## WORK ORDER:
In the forum thread about solving nlogn=t, which function does Paul R say is needed?

## DOCUMENT TEXT:
=== Section Start ===

-1

For each function f(n) and time t, determine the largest size n of a problem that can be solved in time t,

where f(n)=t sec.

For the above question, I have to solve for f(n)=nlogn that means nlogn=t

how to find out the value of n, from above equation..?

Igniter
  • 565
  • 1
  • 4
  • 13
  • This is not a HW site. Especially not math HW... – shapiro yaacov Sep 07 '15 at 12:49
  • 1
    You need the [Lambert W function](https://en.wikipedia.org/wiki/Lambert_W_function) aka the "product log". – Paul R Sep 07 '15 at 12:50
  • I am doing excercise from my book, it is not HW. I just want to learn how to solve these type of equations.. – Igniter Sep 07 '15 at 13:09
  • 1
    The question has also been discussed [here](http://math.stackexchange.com/questions/211922/how-to-get-value-of-n-if-the-value-of-n-log-n-is-given). – Codor Sep 07 '15 at 13:50
  • @Codor that is not the same equation OP needs to have function on one side not constant (OP is written a bit misleadingly) – Spektre Sep 08 '15 at 06:32
  • @Igniter what do you know about `f(n)`? how do you want to approach this (algebraically (mostly not doable depends on the f(n)),numerically, approximately,...) What are the solution constrains (numbers range,computation time,accuracy) – Spektre Sep 08 '15 at 06:35
  • I'm voting to close this question as off-topic because it seems to be a question of mathematics. – High Performance Mark Sep 08 '15 at 12:22

1 Answers1

0

If it is a programming question, I'd solve it using binary search on n ranging from 1 to t (as low and high in the beginning). If n*log(n) on midvalue exceeds t, bring high to mid else set low to mid and viola.

=== Section End ===

## DATASET EXTRACT:
=== Section Start ===

Machine-learning estimates for possibly hypothetical materials (not first-principles results).

ML-r2SCAN on a learned potential's paths run on Ca2YZn4Ge4 [Immm], Ge_i migration, path: the easiest finished: diffusion energy barrier = 0.4 eV
ML-DFT (r2SCAN) run on CdSe [R3m] finished: ΔEf = -0.8 eV/atom
ML-r2SCAN+rVV10 with HSE06 band edges run on Fd-3m ZnAl2S4(111) on Immm K2PtS2(001) finished: valence band discontinuity ΔEv (positive if higher in ZnAl2S4) = -0.5 eV
ML-DFT (r2SCAN) run on Ca5Ta4O15 [P-3m1], (10-11) surface finished: ionization potential (IP) = 6.0 eV
ML-r2SCAN+rVV10 run on ordered WSe1.5S0.5 [R3m] finished: B0 = 55 GPa
ML-r2SCAN+rVV10 run on Sr6SbSi4 [Cmcm] finished: estimated band gap Eg = 0.0 eV
ML-r2SCAN+rVV10 run on Rb3SnF7 [Cc] finished: estimated band gap Eg = 5.6 eV
ML-DFT (r2SCAN) run on TiVGaC [P-3m1], (0001) surface finished: surface energy = 2.4 J m-2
Zn-Cr-Co-W compound Zn3CrCo6W2 (space group #221), (111) facet by ML-r2SCAN meta-GGA -> work function 4.4 eV
Sc (scandium) (space group #194), dilute-limit Cu incorporation by ML-r2SCAN meta-GGA -> heat of solution from its element 0.2 eV
Pb(111)/YF3(001) (β-YF3 type) by ML-r2SCAN+rVV10 (remark: this method failed a lab check) -> work of separation 0.4 J/m²
crystalline NbW on amorphous Al2O3 by ML-r2SCAN meta-GGA (remark: a learned potential made the glass; this method failed a lab check) -> effective work function 4.1 eV
TiSi2(010) [Fddd]/HfSe3(001) [P21/m] by ML-r2SCAN+rVV10 with HSE06 band edges (remark: this method failed a lab check) -> electron barrier 0.2 eV
CuAu(101)/O-terminated PtCoO2(0001) (delafossite type) by ML-r2SCAN+rVV10 (remark: this method failed a lab check) -> work of separation 2.4 J/m²
SnIr2Se9 (tin iridium selenide) (space group #216) by ML-r2SCAN+rVV10 -> estimated band gap 0.0 eV
ThAl2Si2 (thorium aluminum silicide) (space group #164), (0001) facet by ML-r2SCAN meta-GGA -> work function 4.3 eV
CuGeAsBr (space group #160), neutral Ge-site vacancy (VGe), Ge-rich chemical potentials by ML-r2SCAN meta-GGA -> formation energy 1.2 eV
film of Ta3W on a-ZrO2, interfacial oxygen 4.5 nm⁻² by ML-r2SCAN meta-GGA (remark: a learned potential made the glass) -> unrelaxed work of separation 3.7 J/m²
Y2Mg4Al2SiP8 (space group #3) by ML-HSE06 hybrid DFT -> estimated band gap 1.3 eV
Cu2MnSnS4 (copper manganese tin sulfide) (space group #2) by ML-r2SCANh -> formation energy -0.6 eV/atom
Li2TiGeO5 (space group P4/nmm) by ML-r2SCAN meta-GGA -> electronic permittivity 3.5
BaMn3S4 (space group R-3m) by ML-r2SCAN+rVV10 -> formation energy -1.4 eV/atom
Y3Zr3NbB6N (space group P6/mmm), Zr and B on each other's sites, charge: 0 by ML-r2SCAN meta-GGA -> energy to exchange two nearby atoms 4.6 eV
Ca2MgAl2Si3O12 (space group #2) by ML-r2SCAN meta-GGA -> electron effective mass 0.5 m_e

Machine-learning estimates (not calculations).

Calculations on melt-quenched amorphous 39GeO2–32WO3–24TiO2–5BaO (mol%) with ML-r²SCAN (remark: a learned potential made the glass) yield a static dielectric constant of 10.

| Compound | Symmetry | System | Method | c-axis lattice thermal conductivity [W/mK] |
|---|---|---|---|---|
| BaAl4Fe2O10 | #36 | at 300 K | ML-r2SCAN+U | 3.8 |
| SrBiNbO6 | #163 | at 300 K | ML-r2SCAN | 1.94 |
| Na2CuAsS4 | C2 | at 300 K | ML-r2SCAN+rVV10 | 0.68 |
| orthorhombic perovskite ScYO3 | - | at 300 K | ML-r2SCAN+rVV10 | 3.8 |
| SrB5O7F3 | #36 | at 300 K | ML-r2SCAN | 1.56 |
| Hg2LaSbO6 | #11 | at 300 K | ML-r2SCAN+U | 2.48 |
| C2Br2F4 | #14 | at 300 K | ML-r2SCAN | 0.97 |
| AmNbO4 | #15 | at 300 K | ML-r2SCAN+U | 4.8 |
| LiCrW2O8 | #15 | at 300 K | ML-r2SCAN+U | 6.8 |
| Sr2Hf3S8 | #12 | at 300 K | ML-r2SCAN | 4.1 |
| GdTeF | #129 | at 300 K | ML-r2SCAN | 2.17 |
| Li2CaP2O7 | #74 | at 300 K | ML-r2SCAN | 2.86 |
| NaSiPO4 | #14 | at 300 K | ML-r2SCAN+U | 2.15 |
| Sr2FeGe2O7 | #113 | at 300 K | ML-r2SCAN+U | 0.95 |
| Rb2Te3 | #36 | at 300 K | ML-r2SCAN+rVV10 | 0.58 |
| TiNi2Sn2PtO10 | Pmmn | at 300 K | ML-r2SCAN+U | 13.6 |
| CaCd2P2 | #164 | at 300 K | ML-r2SCAN | 2.96 |
| Ca2SrSi6O12N2 | #147 | at 300 K | ML-r2SCAN | 1.83 |
| Li3NpS4 | #81 | at 300 K | ML-r2SCAN | 2.03 |
| Rb3Au3Bi2 | #166 | at 300 K | ML-r2SCAN+rVV10 | 0.348 |
| Ca2BeTiO6 | #148 | at 300 K | ML-r2SCAN+U | 2.96 |
| BeV2Zn2O8 | #2 | at 300 K | ML-r2SCAN | 3.7 |
| KNpS3 | #148 | at 300 K | ML-r2SCAN | 1.05 |
| In2HfO5 | #125 | at 300 K | ML-r2SCAN | 2.27 |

# Surrogate-model predictions for real and hypothetical materials (not simulated directly)

At the ML-DFT (r2SCAN) level, Y2Ni2Sn (Cmmm) shows an intraband plasma frequency of 4.5 eV.

At the ML-hybrid DFT (HSE06) level, tetragonal K2Ba2FeNb3O12 (P-4) shows a high-frequency dielectric constant of 5.0.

tetragonal PbClF(001) covered by orthorhombic CoB(110) was studied in ML-r2SCAN+rVV10 with HSE06 band edges (remark: this method failed a lab check), where its n-type Schottky barrier height equals 1.04 eV.
Mg replacing Al in triclinic BaAl₂(P₂O₇)₂ (#2) (in the growth regime where the defect forms most readily) was studied in ML-r2SCAN with HSE06 band edges (remark: further charges may be stable), where its formation energy with the Fermi level at midgap equals -0.46 eV.
hexagonal Mg₃CoPd₂Sn₃ intermetallic (#189) was studied in ML-DFT-r2SCAN, where its ħω_p equals 3.73 eV.
monoclinic CdSrSeBr₂ (#14) was studied in ML-DFT-HSE06, where its predicted energy gap equals 3.36 eV.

Predictions of a model fitted to DFT for possibly hypothetical materials:

ordered In0.25Al0.75P (space group P-43m, cubic), substitutional Sn impurity at the In site by ML-HSE06 (remark: further charges may be stable) -> (0/-) defect level above the top of the valence band 2.49 eV
Cs5AgSb2 (space group R-3m, rhombohedral) by ML-r²SCAN+rVV10 -> K0 13.7 GPa
Ba0.5Pb0.5Zr0.25Ti0.75O3/PbTiO3 interface, pseudomorphic on SrTi0.75Ge0.25O3(001) by an ML model of a dielectric-dependent hybrid with spin–orbit coupling (remark: this method failed a lab check) -> conduction band offset ΔEc (positive if lower in Ba0.5Pb0.5Zr0.25Ti0.75O3) 0.14 eV
bilayer NbFeTe2 by ML-r²SCAN+rVV10 (remark: this method failed a lab check) -> work of separation W_sep 0.356 J/m^2
Im-3m Na (100)/P63/mmc NiSb (0001) by ML-r²SCAN+rVV10 (remark: this method failed a lab check) -> W_sep 1.55 J/m^2
Ti2AlFe2Co (space group P4/mmm) by ML-r2SCAN -> plasma energy 2.81 eV
ordered ZnSn0.5Si0.5P2 (space group I-4, tetragonal), (110) surface by ML-r²SCAN+rVV10 -> surface energy γ 1.07 J/m^2
Y2AlSn2 (space group Immm, orthorhombic) by ML-PBEsol -> modulus of elasticity in shear 40.1 GPa
InBP2 (space group P-4m2, tetragonal), P interstitial by ML-r²SCAN with HSE06 band edges (remark: further charges may be stable) -> (0/-) defect level above the top of the valence band 0.65 eV
TlInIrI3 (space group P21/m, monoclinic) by ML-r2SCAN -> electronic dielectric permittivity εel (r2SCAN meta-GGA) 7.28
Gd3GaN (space group Pm-3m, cubic), (111) surface by ML-r2SCAN -> surface energy γ 1.30 J/m^2
Cd (0001) on top of BeO (10−10) by ML-r²SCAN+rVV10 (remark: this method failed a lab check) -> W_sep 0.41 J/m^2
# Approximate values from a learned model for possibly hypothetical materials

ML-r2SCAN+rVV10 with HSE06 band edges run on cubic Pd(111) contact on trigonal MgCl2(0001), lattice match 2 (remark: this method failed a lab check) finished: Schottky barrier height for electrons = 2.54 eV
ML-r2SCAN+rVV10 run on S6 Sb1 Y6 in R-3, no. 148, Sb_S–S_Sb double antisite, charge: 0 finished: close anti-site pair energy = 1.06 eV
ML-HSE06 run on In1 Mo1 O6 in P-1, no. 2 finished: predicted bandgap = 3.19 eV
ML-r2SCAN+rVV10 run on amorphous Mg82B13Te5 oxide (remark: a learned potential made the glass) finished: material density = 3.18 g/cm^3
ML-r2SCAN+rVV10 with HSE06 band edges run on ML PbI2/RuAl(110) interface (remark: this method failed a lab check) finished: Schottky barrier height for electrons = 0.72 eV
ML-HSE06 + spin-orbit coupling run on Ga0.1875In0.8125As/Al0.875Ga0.125As0.0625Sb0.9375 heterojunction on InP(001) (remark: this method failed a lab check) finished: band offset CBM(second layer) − CBM(first layer) = 1.02 eV
ML-HSE06 run on momoiite (Mn3V2Si3O12) finished: predicted bandgap = 2.93 eV
ML-r2SCAN+rVV10 with HSE06 band edges run on Cu(111) on top of CaZrO3(001) finished: Schottky barrier height for electrons = 1.91 eV
ML-HSE06 run on In2GaN3 in Cm, In vacancy (remark: further charges may be stable) finished: (0/+1) charge transition level above the VBM = 1.16 eV
an ML model of a learned potential run on amorphous germanium tantalum lanthanum oxide (Ta/(Ge+Ta+La) = 0.34, La/(Ge+Ta+La) = 0.28) finished: mass density ρm = 5.76 g/cm^3
ML-HSE06 + spin-orbit coupling run on Al0.5625In0.4375As/Al0.3125In0.6875As heterojunction on GaSb(001) (remark: this method failed a lab check) finished: band offset VBM(first layer) − VBM(second layer) = -0.05 eV
an ML model of a dielectric-dependent hybrid + spin-orbit coupling run on Ca0.5Sr0.5SnO3/K0.5Ag0.5Ta0.25Nb0.75O3 heterojunction on SrTiO3(001) (remark: this method failed a lab check) finished: band offset CBM(second layer) − CBM(first layer) = -1.20 eV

ML-r2SCAN with HSE06 band edges predicts that Al on Ca's site in Al4CaSe7 in Pmn21 (in the growth that favours it most) (remark: further charges may be stable) has an E_form (E_F at midgap) of 0.98 eV. ML-r2SCAN+rVV10 predicts that Rb4Al2Bi4PbS12 in P-1 has an estimated E_gap of 2.12 eV.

{"compound": "rock-salt NaH (100) on cubic BaTe (100)", "method": "ML-r2SCAN+rVV10 with HSE06 band edges", "valence band offset ΔEv (positive if lower in BaTe) [eV]": -1.18}
{"compound": "monoclinic Cs2K2Si3BP4", "space_group": "C2/c, monoclinic", "method": "ML-r2SCAN+rVV10", "conduction-band effective mass [m0]": 1.19}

Formula  Symmetry  System  Functional  Remark  Result
AlAs0.6875P0.3125/In0.625Ga0.375P heterojunction, (110) orientation, at the in-plane lattice constant of Ge  -  -  ML-HSE06 with spin–orbit coupling  this method failed a lab check  CBM of In0.625Ga0.375P relative to AlAs0.6875P0.3125 0.0 eV
CuZnO2  Pnnm  -  ML-r2SCAN+U  -  shear modulus G 46 GPa
Pt3Sn(111) on YAlO3(001) (orthorhombic perovskite structure)  -  -  ML-r2SCAN+rVV10  this method failed a lab check  ideal work of separation (W_sep) 1.3 J/m2
PtRu2O6  P-3m1  (10-12) surface  ML-r²SCAN  -  specific surface energy 1.4 J/m2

| Compound | Space group | System | Method | Result |
|---|---|---|---|---|
| Y20Sn2P3S13 | #2 | (101) facet | ML-r2SCAN meta-GGA | adsorption energy of O by r2SCAN -2.34 eV |
| La6Zn5Ga | #65 | (221) facet | an ML model of the study of adsorption in HSE06 (starting from r²SCAN's structures) | adsorption energy of N by HSE06 -1.54 eV |
| Mg6MnRh5 | Cmmm | (010) surface | ML-r2SCAN meta-GGA | adsorption energy of O by r2SCAN -1.08 eV |
| Cu5Al4 | #139 | (110) facet | ML-RPBE | adsorption energy of H by RPBE 0.04 eV |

Ca3Si2N4 in P21/c, at T = 300 K / ML-r²SCAN / isotopically pure lattice thermal conductivity 7.9 W/(m K)
ordered Cd0.25Zn0.75Se in Pmn21, at T = 300 K / ML-r2SCAN+rVV10 / isotopically pure lattice thermal conductivity 7.1 W/(m K)
Sc4GeSe4 in C2/m, at 300 K / ML-r2SCAN+rVV10 / isotopically pure lattice thermal conductivity 7.5 W/(m K)
Na2Ni(SeS4)2·2H2O in P-1, at 300 K / ML-r2SCAN+U / isotopically pure lattice thermal conductivity 0.84 W/(m K)
Tl2Ag2NpSe4 in P21, at T = 300 K / ML-r2SCAN+rVV10 / isotopically pure lattice thermal conductivity 0.39 W/(m K)
SnAs2O7 in C2/c, at T = 300 K / ML-r²SCAN / isotopically pure lattice thermal conductivity 5.8 W/(m K)
FrBaSb4S8 in P-1, at T = 300 K / ML-r2SCAN+rVV10 / isotopically pure lattice thermal conductivity 0.65 W/(m K)
ordered In0.5GaAl0.5O3 in P63/mcm, temperature: 300 / ML-r²SCAN / mean lattice thermal conductivity with one isotope of each element at 300 K by the Boltzmann equation in r2SCAN 20.1 W/(m K)
ordered MgSi4.5Sn1.5N8O in P-1, at T = 300 K / ML-r²SCAN / isotopically pure lattice thermal conductivity 17.9 W/(m K)
Li3SiSn2Ge2Te3As in Pca21 / ML-r²SCAN / mean lattice thermal conductivity with one isotope of each element at 300 K by the Boltzmann equation in r2SCAN 2.33 W/(m K)
Gd3YRh4Se12 in P-3m1, temperature: 300 / ML-r²SCAN / mean lattice thermal conductivity with one isotope of each element at 300 K by the Boltzmann equation in r2SCAN 1.97 W/(m K)
BaCa3UW3O16 in P21, at T = 300 K / ML-r²SCAN / isotopically pure lattice thermal conductivity 1.19 W/(m K)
crystal; symmetry; functional; interband ε2 (1.25 eV)
intermetallic MgZnGa₂Sn; Pmmn, no. 59; ML-r2SCAN; 63
ordered Nb₀.₈Ta₀.₂W; P4/mmm, no. 123; ML-r2SCAN; 23
Au3Mg2Ge; Cmcm; ML-r2SCAN; 37
cobalt chromium telluride CoCrTe₆; R3̄, no. 148; ML-r2SCAN; 31
intermetallic GdPd₆Sn; Fm3̄m, no. 225; ML-r2SCAN; 34
La2Au3TlSi4; Pmc21; ML-r2SCAN; 29
intermetallic La₂Ag₄Zn₅; Fmmm, no. 69; ML-r2SCAN; 30
intermetallic Sc₄IrPt₃; P4/mmm, no. 123; ML-r2SCAN; 13
yttrium zinc tin carbide Y₂ZnSnC; P4/mmm, no. 123; ML-r2SCAN; 22
intermetallic Sc₃Al₈In₇Fe₂; P3m1, no. 156; ML-r2SCAN; 45
BaCaMg₁₂AlTeAu; P1, no. 1; ML-r2SCAN; 39
actinium tantalum sulfide AcTa₂S₄; Cmcm, no. 63; ML-r2SCAN; 5.6
AlFeAg4Pd10; R-3m; ML-r2SCAN; 34
niobium titanium aluminum nitride NbTi₂AlN; P4/mmm, no. 123; ML-r2SCAN; 23
intermetallic Pd₆CuBi₂; C2/m, no. 12; ML-r2SCAN; 29
intermetallic CaY₂Cu; P4/mmm, no. 123; ML-r2SCAN; 24
yttrium thulium selenide Y₆TmSe₈; Fm3̄m, no. 225; ML-r2SCAN+rVV10; 2.2
Ta₄GeC₂As; P6̄m2, no. 187; ML-r2SCAN; 34
Pd₄AsSe₇; P2₁, no. 4; ML-r2SCAN+rVV10; 21
intermetallic Sc₆MnRu₅; Immm, no. 71; ML-r2SCAN; 17
intermetallic Nd₂Fe₁₂Co₃Ir₇; P1, no. 1; ML-r2SCAN; 35
intermetallic MoRh₅Mg₄; P4/mmm, no. 123; ML-r2SCAN; 24
ScVZn2CrSi7Pt8; F-43m; ML-r2SCAN; 21
intermetallic Np₂Pt₂Bi; P4/mbm, no. 127; ML-r2SCAN; 33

=== Section End ===

## OUTPUT OF THE EXERCISE:
The Lambert W function, aka the "product log".